Redirect your logs to a syslog server (or blackhole them if you don't care) and you are fine.

If one dies, ESXi will keep chugging along. It runs entirely in RAM after boot. Only thing you can't do is mount VMware Tools ISOs.

phosdex
Dec 16, 2005

I run esxi on thumb drives too. I also virtualize freenas on it. I've used esxi for a long time so very familiar with it. I recently took a look at proxmox and found it to be pretty confusing. But I do see a lot of people using it in r/freenas.

necrobobsledder
Mar 21, 2005
Lay down your soul to the gods rock 'n roll
Nap Ghost
Professionally I've run ESXi on USB drives as well on some huge servers, not just cheapo budget colo setups. Used to be the primary configuration supported if you bought ESXi through HP IIRC.

Soysaucebeast
Mar 4, 2008




Speaking of thumb drives, are there any good brands that have about 1TB of storage? I'm looking for something I can use to backup all my important files and take with me if needed. Like if the answer's no I can just get an external, but the idea of a TB thumb drive just tickles me. I remember when 256mg was the new hotness.

Rooted Vegetable
Jun 1, 2002
Could I talk you into a SSD Based External Hard Drive... I would generally go with Samsung for the actual drive, although for this use, you also want to consider the enclosure itself. I've also had no problem with ADATA: Samsung T7 or ADATA SE800 and Sandisk

Moey
Oct 22, 2010

I LIKE TO MOVE IT

Heners_UK posted:

Could I talk you into a SSD Based External Hard Drive... I would generally go with Samsung for the actual drive, although for this use, you also want to consider the enclosure itself. I've also had no problem with ADATA: Samsung T7 or ADATA SE800 and Sandisk

I'll second the Samsung.

https://smile.amazon.com/Samsung-Touch-Portable-SSD-MU-PC1T0K/dp/B082YGLNGR/

H110Hawk
Dec 28, 2006

Soysaucebeast posted:

Speaking of thumb drives, are there any good brands that have about 1TB of storage? I'm looking for something I can use to backup all my important files and take with me if needed. Like if the answer's no I can just get an external, but the idea of a TB thumb drive just tickles me. I remember when 256mg was the new hotness.

▶ [ASSIGNMENT]:
According to the forum thread on ESXi and thumb drives, what is the only thing you can't do if one dies while ESXi keeps chugging along?

▶ [GIVEN RECORDS]:

Crystal record: Cs2La2S3Te (P3m1)

Cs2La2S3Te was modelled from Cs2Y2S3Te (P3m1) by replacing Y by La.

Method
Our DFT code relaxed the cell in r2SCAN, with our DFT code's soft PAW datasets, plane waves to 500 eV, Gaussian smearing of 0.02 eV. That geometry also served for the hybrid HSE06 (our DFT code). A copy was also relaxed with PBEsol (our DFT code).

Computing times, on virtual CPUs of a shared AMD EPYC server
Method | k-points | One run
r2SCAN (our DFT code) | 7×7×2 | 46 s on 1 CPU
PBEsol (our DFT code) | 7×7×2 | 26 s on 1 CPU
TM (VASP) | 7×7×2 | not given
DSH (our DFT code) | 4×4×1 | 62 s on 1 CPU
HSE06 (our DFT code) | 4×4×1 | 51 s on 1 CPU
One run is the wall time to compute the 8-atom cell from scratch, at fixed geometry with those k-points, plus any analysis of its bands, orbitals and charges, which differs between methods. One run of DSH (our DFT code) leaves out the run for its permittivity. Semilocal runs correct the energies, forces and stresses of HSE06 (our DFT code) for a coarse k-mesh, and a single run's time leaves them out.

Spin-orbit coupling is left out of the properties listed below, though the crystal holds Te. The formation energy's elemental references include the S8 molecule. The HSE06 k-mesh is coarse, which can put its gap about 0.05 eV off.

Structure
{"space_group": "P3m1 (No. 156)", "abc_angstrom": [4.424, 4.424, 16.635], "angles": [90, 90, 120], "sites": [["S", "1a", 0, 0, 0.3272], ["S", "1b", 0.3333, 0.6667, 0.1496], ["S", "1b", 0.3333, 0.6667, 0.8483], ["La", "1c", 0.6667, 0.3333, 0.2391], ["La", "1c", 0.6667, 0.3333, 0.7615], ["Te", "1a", 0, 0, 0.6447], ["Cs", "1a", 0, 0, 0.0005], ["Cs", "1b", 0.3333, 0.6667, 0.4789]]}

Properties
Property | r2SCAN | HSE06 | PBEsol
Band gap (eV) | 1.85 | 2.18 | 1.40
Formation energy (eV/atom) | −2.074 | n/a | −1.792
Volume per atom (Å³) | 35.24 | n/a | 33.62
Mean static permittivity | 12.3 | n/a | 13.2

In r2SCAN the gap is indirect; the valence edge is mainly Te p; the conduction edge is mainly La d. The hybrid DSH in our DFT code disagrees on the band gap, giving 2.74 eV. PBEsol in the program GPAW has no result, as it didn't converge within the allowed steps. SCAN in the program GPAW has no result, as it didn't converge within the allowed steps.

Stability
At 0 K, r2SCAN finds no imaginary vibration at the zone centre.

▶ [FINISHED TASK]:
Mount VMware Tools ISOs.